■ Exercise
Check these three statements against the preface on software cache coherence below. For each one, write yes if it agrees with the preface or no if it does not, and quote the exact words that decide it.
1. Intensive work on software mechanisms for coherence maintenance begins in the first half of the 80's.
2. The selected papers for the tutorial number 27.
3. The editors' introductions are given only for the entire book, not for the separate chapters.

■ Extracted text
SOFTWARE SOLUTIONS
Igor Tartalja and Veljko Milutinovic
PREFACE
The problem of cache coherence (consistency) has been studied for almost
two decades now, and most of the solutions introduced so far were on the
hardware level. A representative set of papers dealing with hardware issues
of the cache coherence problem, was selected and presented in a companion
tutorial: The Cache Coherence Problem in Shared Memory Multiprocessors:
Hardware Solutions, edited by M. Tomašević and V. Milutinovic.
Intensive work on the development of software mechanisms for coherence
maintenance begins in the second half of the 80's. Almost all software
solutions (except some trivial ones) are developed through academic research
and implemented only in prototype machines. Because of that, we have found
that the field of software techniques for maintaining the cache coherence
is widely open for future research and development. This tutorial book
is viewed as a selection of papers dealing with the "state of the
art" software solutions for cache coherence maintenance in shared
memory multiprocessors. This selection is almost complementary with the
selection given in the previously mentioned Tomašević-Milutinović tutorial
book, as well as with the selection of papers dealing with the closely
related topic of distributed shared memory (DSM), given in the Protić-Tomašević-Milutinović
IEEE tutorial book.
This tutorial is intended for an experienced reader in computer engineering,
but probably novice in the topic of the cache coherence. In our opinion,
the selection of papers in this tutorial will satisfy readers who wish
to gain an in-depth understanding of the problem, as well as those interested
in a comprehensive, rather wide overview. We think that this tutorial will
be of the special interest for both categories of multicomputer investigators
and designers: computer architects and compiler writers. We try to collect
all representative approaches to the software coherence maintenance, as
well as a number of efforts in the related performance evaluation field.
The tutorial may also be used as a software coherence reference handbook
for advanced undergraduate and typical graduate students in multiprocessing
and multiprogramming areas.
The selected papers (27) for this tutorial are organized into five chapters.
Each chapter is devoted to a separate topic, although we are aware of the
fact that some of the papers could have been classified into two, or maybe
even more, chapters. The short editors' introductions are given for the
entire book, and then for each chapter separately.

■ Collected material
eV higher.", "Counting from the valence-band top, the study from r²SCAN's energies, in HSE06's gap of 5.7 eV, has (+1/−1) at 3.04 eV. That puts (+1/−1) 2.64 eV below HSE06's conduction-band bottom.", "At a charge of +1, it has 4 O at 1.51 to 1.57 Å, where Hf had 7 O at 2.04 to 2.25 Å (of which 3 O are now 2.97 to 3.00 Å away), and lies 0.7 Å off the site, and one O atom has moved 0.9 Å towards the defect's site. At a charge of −1, it has 3 O at 1.63 to 1.67 Å, where Hf had 7 O at 2.04 to 2.25 Å (of which 4 O are now 2.76 to 2.84 Å away), and lies 0.6 Å off the site.", "The defect's own relaxation in DD-RSH-CAM gained 0.08 eV at +1, 0.03 eV at 0 and 0.02 eV at −1."]}, "run_times": ["HSE06 single point, with a search for lower states, in our DFT code (72 atoms): 380 s on 8 vCPUs (AMD EPYC).", "HSE06 relaxation, with a search for lower states, in our DFT code (72 atoms): 234 s on 8 vCPUs (AMD EPYC).", "HSE06 band edges of the host in our DFT code (12 atoms): 18 s on 16 vCPUs (AMD EPYC).", "HSE06 relaxation, with a search for lower states, in our DFT code, 3 runs (72 atoms): 20 to 31 s each on one H100.", "DD-RSH-CAM single point, with a search for lower states, in our DFT code (72 atoms): 658 s on 8 vCPUs (AMD EPYC).", "DD-RSH-CAM relaxation, with a search for lower states, in our DFT code (72 atoms): 457 s on 8 vCPUs (AMD EPYC).", "DD-RSH-CAM band edges of the host in our DFT code (12 atoms): 44 s on 16 vCPUs (AMD EPYC).", "DD-RSH-CAM relaxation, with a search for lower states, in our DFT code, 3 runs (72 atoms): 31 to 42 s each on one H200.", "HSE06 single point of a reference in our DFT code, 2 runs (2 to 4 atoms): 20 to 61 s each on 8 vCPUs (AMD EPYC).", "r²SCAN single point, with a search for lower states, in our DFT code, 3 runs (72 atoms): 44 to 57 s each on 8 vCPUs (AMD EPYC).", "r²SCAN single point of a reference in our DFT code, 2 runs (2 to 4 atoms): 3 to 7 s each on 8 vCPUs (AMD EPYC)."]}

■ Response
1. No: "begins in the second half of the 80's"
2. Yes: "The selected papers (27) for this tutorial"
3. No: "and then for each chapter separately"